The notation \(G_{x\leftarrow D}(\phi (x))\) means that the variable x is grounded with the data D when grounding \(\phi (x)\).

In the weak label estimation stage, LogLR obtains a true value for the input sample in the interval [0, 1] as the label value of the unlabeled data. The samples at the classification boundary are easily mislabeled, and directly classifying the samples with a large label error rate will change the distribution of the samples. LogLR uses probability values as weak labels to increase training data and improve the detection accuracy of the model without changing the overall distribution of samples as much as possible.

3.4 Anomaly Detection

In the anomaly detection step, we use the session as the basic unit of classification of the anomaly detection model. A session is a process of information exchange between a client and a server. A session is established within a period of time, during which multiple information transfers are involved. We use two hyperparameters to divide sessions into log sequences, which are fed into the log anomaly detection model. A session is considered normal when all log sequences in the session are classified as normal by the anomaly detection model, but is considered abnormal when at least one log sequence in it is detected as abnormal.

LogLR detects anomalies using the LTN detection model. After the weak label estimation stage, LogLR retrains the LTN model with weak labels. LogLR uses log sequences marked with 0 or 1, where 0 indicates that the log sequence is abnormal and 1 indicates that the log sequence is normal. Different from the weak label estimation stage, the anomaly detection stage compares the true value between [0, 1] obtained by the LTN model with the preset threshold. LogLR detects the log sequence as normal when the true value of the output is greater than the threshold, otherwise it is detected as abnormal.

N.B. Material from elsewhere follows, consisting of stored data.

Computed values

Q: What does PBE+D3(BJ) give for rhombohedral MoAsF [R3m, rhombohedral] (+2.25% uniaxial deformation along [11̄00], cell otherwise fixed)?
A: The mean distance to the nearest neighbour is 2.305 Å, the shortest distance from As to its first shell of neighbours is 2.532 Å and the longest distance from As to its first shell of neighbours is 2.550 Å.

Task: estimate the PBEsol result for In6PAs2Sb3 [Pm].
Answer: lowest optical phonon at the zone centre (negative if imaginary) 30.23 cm⁻¹

Q: What does HSE06@PBE give for orthorhombic barium strontium palladium oxide BaSrPdO₃ [Imm2, orthorhombic] (at p = 12 GPa)?
A: The calculated smallest direct gap is 2.584 eV.

Task: estimate the PBEsol result for monoclinic In₅Al₃P₇As [Cm, monoclinic] ((001) in-plane biaxial strain of +3%).
Answer: calculated band gap 1.00 eV

Task: estimate the PET-OMat-S (machine-learned potential) result for rhombohedral intermetallic Zn₃In₂ [R3̄m, rhombohedral].
Answer: shear modulus (Hill average) 13.03 GPa, Young's modulus (Hill average) 35.32 GPa, elastic constant C11 78.35 GPa, elastic constant C12 36.34 GPa, elastic constant C13 30.56 GPa and elastic constant C33 40.95 GPa

Task: estimate the PBE result for hexagonal ZrMoCS [P6̄m2, hexagonal] (P6̄m2 ordering, 0% unlike pairs) (remark: doubtful: it includes the strain energy of another functional's geometry).
Answer: energy relative to the P-6m2 order with 100% unlike pairs 33.84 meV/atom

Q: What does PBEsol give for a two-dimensional (2D) nanosheet of Ca₂CuO₂Br₂?
A: The lowest optical phonon at the zone centre (negative if imaginary) is 55.83 cm⁻¹.

Q: What does MACE-MPA-0 (machine-learned potential) give for monoclinic Ge₅S₂Se₃ [C2/m, monoclinic]?
A: The volume is 21.7 Å³/atom.

Q: What does PBE+U give for tetragonal cesium cobalt zinc oxide Cs₂Co₂Zn₄O₇ [P4₂/mnm, tetragonal]?
A: The largest spin moment on one atom is 2.640 μB.

Task: estimate the PBE result for orthorhombic sodium lithium hydride NaLi₃H₄ [Pmmm, orthorhombic].
Answer: formation energy -0.32 eV/atom

Measurements on unstrained BiSbSe2Te (alloy, R-3m) find a band gap of 0.26 eV (5 K, onset of infrared transmittance).
Q: What does PBE+D3(BJ) give for rhombohedral BiSbSe₂Te [R3m, rhombohedral] ((0001) in-plane biaxial strain of -1.2%)?
A: The calculated smallest direct gap is 0.388 eV.

Task: estimate the LDA result for trigonal GeC₅ [P3m1, trigonal] ((0001) in-plane biaxial strain of +1.2%).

Overall, LogLR processes unstructured logs and converts them into structured log events. Secondly, construct the log event sequence, and extract the timing information and logical information in the log sequence and convert it into a log vector. Then, the training data is increased by the weak label estimation method, and finally the LTN model is used to extract the logical relationship between log sequences to improve the accuracy of anomaly detection.

4 Evaluation

4.1 Datasets

We evaluate our approach on two publicly available log datasets, including the HDFS dataset and the BGL dataset.

HDFS dataset: It is generated through running Hadoop-based map-reduce jobs on more than 200 Amazon’s EC2 nodes, and labeled by Hadoop domain experts [3]. HDFS dataset has 11197954 log entries, according to the identifiers, the log sequences are divided into 575061 identifiers. Each identifier is annotated by domain experts. Among them, 4855 normal log sequences and 1638 abnormal sequences are selected as the training dataset, and the rest are used as the test dataset for testing.

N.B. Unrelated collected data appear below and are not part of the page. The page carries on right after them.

First-principles data

Task: estimate the r²SCAN result for trigonal Au₃Hg (P3̄m1, #164).
Answer: volume 18.6 Å³/atom

Task: estimate the r²SCAN result for CsB2AsO6 (Pna21).
Answer: computed least direct gap 5.35 eV

Task: estimate the r²SCAN result for tetragonal Y₂O(TeO₃)₂ (P4₂/ncm, #138).
Answer: volume 14.2 Å³/atom

Q: What does HSE06+D3 give for orthorhombic ordered KTe₀.₅Se₀.₅ (Pnma, #62)?
A: The computed band gap is 2.23 eV.

Task: estimate the r2SCAN+rVV10 result for the (100) face of monoclinic ScSbTe₃ (C2/c, #15).
Answer: surface energy 0.35 J/m2

Task: estimate the r2SCAN with the gap of G₀W₀@r2SCAN, with independent particles result for CsGaSe2 (C2/c) (gap: G0W0, wavelength: 193, period: 100, width: 30, height: 150).
Answer: film's refractive index n at 193 nm 2.82 and film's extinction coefficient k at 193 nm 1.16

Q: What does r2SCAN+rVV10 give for HfTiO4 (P21212)?
A: The net magnetic moment is 0.00 μB/atom.

Task: estimate the r²SCAN result for monoclinic SiTe₂ (P2₁/c, #14).
Answer: formation energy -0.10 eV/atom

Task: estimate the r²SCAN result for Na2Mg2Al(PO4)3 (C2).
Answer: volume 14.3 Å³/atom

Q: What does r2SCAN+rVV10 give for the (1-11) surface of LiAlGe6 (P-1) (remark: may be polar)?
A: The surface energy is 1.15 J/m2.

Task: estimate the r²SCAN result for orthorhombic YZn₁₀Al₂ (Fmmm, #69).
Answer: net magnetic moment 0.00 μB/atom

Task: estimate the r2SCAN with the coupling to phonons result for cubic Ca₃MgO (Pm3̄m, #221).
Answer: Sommerfeld coefficient γ in r2SCAN, with any correction for spin-orbit coupling 7.22 mJ/(mol K²)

BGL dataset: It is generated by the Blue Gene/L supercomputer, which consisted of 128K processors and was deployed at Lawrence Livermore National Laboratory(LLNL) [15]. BGL dataset has 4747963 log entries, each log entry is labeled by domain experts as normal or abnormal, and 348460 logs are labeled as abnormal. Divide log entries into log sequences, 44054 normal log sequences and 4050 abnormal sequences are selected as the training dataset, and the rest are used as the test dataset for testing.

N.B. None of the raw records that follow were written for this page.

Computed values

GGA-PBEsol gives the (110) surface of Ti2Ag5 in I4/mmm (10.2 Å film) a DOS near E$_{F}$ (about ±0.2 eV) of 0.718 states/eV per atom.
GGA-PBEsol gives Ag$_{6}$AsPO$_{6}$ in R3, No. 146 a cell volume per atom of 14 Å³ per atom.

- HgCd3STe3 [#156]: DFT-r2SCAN average volume per atom 32.7 A^3/atom
- CuInSn [F-43m]: r²SCAN+D3(BJ)-ATM average volume per atom 21.0 A^3/atom
- Ge3SnS2Se2 [#65]: PET-MAD-S 1.6 (machine-learned potential) average volume per atom 22.5 A^3/atom
- Zr4STe7 [P3m1]: r²SCAN+rVV10 average volume per atom 30.1 A^3/atom
- HgSbP [#156]: rVV10 average volume per atom 29.2 A^3/atom
- InNiRhZr [#216]: DFT (LDA) average volume per atom 15.6 A^3/atom
- In2GaZnAu4Ba2 [#21], (001) in-plane biaxial strain of +1%: HSE12s average volume per atom 25.2 A^3/atom
- CaSnSSe [Pmm2]: PET-OMAD-S (machine-learned potential) average volume per atom 24.6 A^3/atom
- TiRhCuSn [F-43m]: DFT (LDA) average volume per atom 14.7 A^3/atom
- InMg5 [P4/mmm]: DFT-HSE06 average volume per atom 23.1 A^3/atom
- NaO8 [#22]: DFT-HSE06 (remark: doubtful: it relaxed to a cell whose proportions differ from the given one's by over 8%) average volume per atom 13.0 A^3/atom
- TiNa2O3 [#44]: PET-MAD-S 1.6 (machine-learned potential) average volume per atom 11.6 A^3/atom
- chalcopyrite CdGeAs2 [I-42d]: MACE-MPA-0+D3(BJ) (machine-learned potential) average volume per atom 25.3 A^3/atom
- Co2ScCSi [#42]: BEEF-vdW average volume per atom 11.3 A^3/atom
- CdInAsS [R3m], -0.75% uniaxial strain along [0001]: DFT-PBEsol average volume per atom 26.4 A^3/atom
- MgRuPdIn [F-43m], -0.8% biaxial strain in the (111) plane: PET-OMAD-S (machine-learned potential) average volume per atom 15.6 A^3/atom
- MgCdHgTe3 [P3m1]: PET-OMat-S (machine-learned potential) average volume per atom 35.9 A^3/atom
- Al4Ga3P6As [#160]: DFT-PBEsol average volume per atom 20.7 A^3/atom
- AlRuZr [#63]: r²SCAN+SOC average volume per atom 17.1 A^3/atom
- Ga2Cu4Pt5Ni [#12]: MACE-MPA-0 (machine-learned potential) average volume per atom 13.8 A^3/atom
- ZnMn4Hf [#216]: DFT-HSE06 average volume per atom 12.6 A^3/atom
- GaAlSb2O8 [#3], (001) in-plane biaxial strain of -0.5%: DFT-PBEsol average volume per atom 10.3 A^3/atom
- LaPdZnGe2 [I-4m2]: PET-OMAD-S (machine-learned potential) average volume per atom 18.8 A^3/atom
- Ga3Ca4LiN6 [#229]: DFT-r2SCAN average volume per atom 16.0 A^3/atom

To execute anomaly detection approaches, we group log entries into different sessions by an identifier field which for HDFS log is block_id and for BGL log is the sliding window. We divide each dataset into training, validation, and test sets with a ratio of 6:1:3 to evaluate the performance of log-based anomaly detection methods. To evaluate the annotation accuracy of the semi-supervised method LogLR, we sample 50% of the training data as known log sequences and the remaining log sequences in the training data as unlabeled log sequences to simulate a semi-supervised scenario.

4.2 Measurements

In this paper, we use Precision, Recall and F1-score scores to measure the effectiveness of abnormal detection based on log-based abnormal detection. Precision, Recall and F1-score is calculated as \(\frac{TP}{TP+FP}\), \(\frac{TP}{TP+FP}\), \(\frac{2 \cdot (Precision \cdot Recall)}{Precision + Recall}\), where TP, FP, and FN refer to the number of true positives(An abnormal log sequence is detected as an abnormal sequence), false positives(A normal log sequence is detected as an abnormal sequence), and false negatives(An abnormal log sequence is detected as a normal sequence), respectively.

4.3 Results and Analysis

Comparison with Statistical Methods. Figure 5 shows the superiority of using LTN for data annotation. Compared with statistical methods, LTN gradually regulates the classification boundary between normal and abnormal log sequences by automatic learning, and has improved the accuracy of annotation through the reasoning mechanism to reason log sequences. The experimental results show that the accuracy of using LTN for data annotation reaches 97.1%, which is higher than the existing statistical method PCA [4], K-Means [11], MST [5] and HDBSCAN [13]. LogLR uses weak label estimation method to provide a probability value for the log sequence labeled by error, thereby reducing the impact of error annotation on the detection model.

Fig. 5.

Experimental results of HDFS dataset data label accuracy

Comparison with Anomaly Detection Methods. Figure 6 shows the superiority of LogLR over other semi-supervised and unsupervised learning methods. LogLR captures the logical relationship of temporal log vectors through preset axioms, extracts the logical information of log sequences, and achieves better detection results. DeepLog and LogAnomaly outperform BGL on HDFS dataset, This is because there are more unstable data in BGL due to its longer time span compared with HDFS. More specifically, the BGL dataset is unstable, there are a lot of data in the test data that did not appear during training. DeepLog and LogAnomaly predict log events based on log sequences, are sensitive to unseen log events, and detect unseen log events as anomalies. PLELog only performs simple binary classification processing on the time log vector, ignoring the logical relationship between log events. Compared with LogGAN, LogLR achieves better results by pre-extracting the temporal characteristics of log sequences. LogLR outperforms existing state-of-the-art unsupervised and semi-supervised learning methods. Table. 1 shows the comparison of LogLR with the state-of-the-art supervised learning methods. Although there is a gap between LogLR and LogRobust, the gap between the three metrics is very small. This shows that LogLR combines the advantages of supervised learning well with weak label estimation methods. Moreover, as LogRobust depends on a large amount of manually labeled training data, LogLR has greater usability in practice.

Fig. 6.

Evaluation on two datasets

Table 1. Comparison with supervised learning method

5 Conclusion

Over the years, many log-based anomaly detection methods have been proposed, but they lack inference mechanisms that prevent models from mining logical relationships between logs. In this paper, we propose LogLR, a log anomaly detection method based on logical reasoning. LogLR extracts the temporal and logical information of log sequences by effectively combining LTN and LSTM. LogLR uses LTN to detect anomalies while applying LTN to data annotation, which not only saves time costs, but also maintains the accuracy of supervised learning. Finally, we demonstrate the effectiveness of LogLR on the two most widely used public datasets, demonstrating that LogLR outperforms current state-of-the-art methods.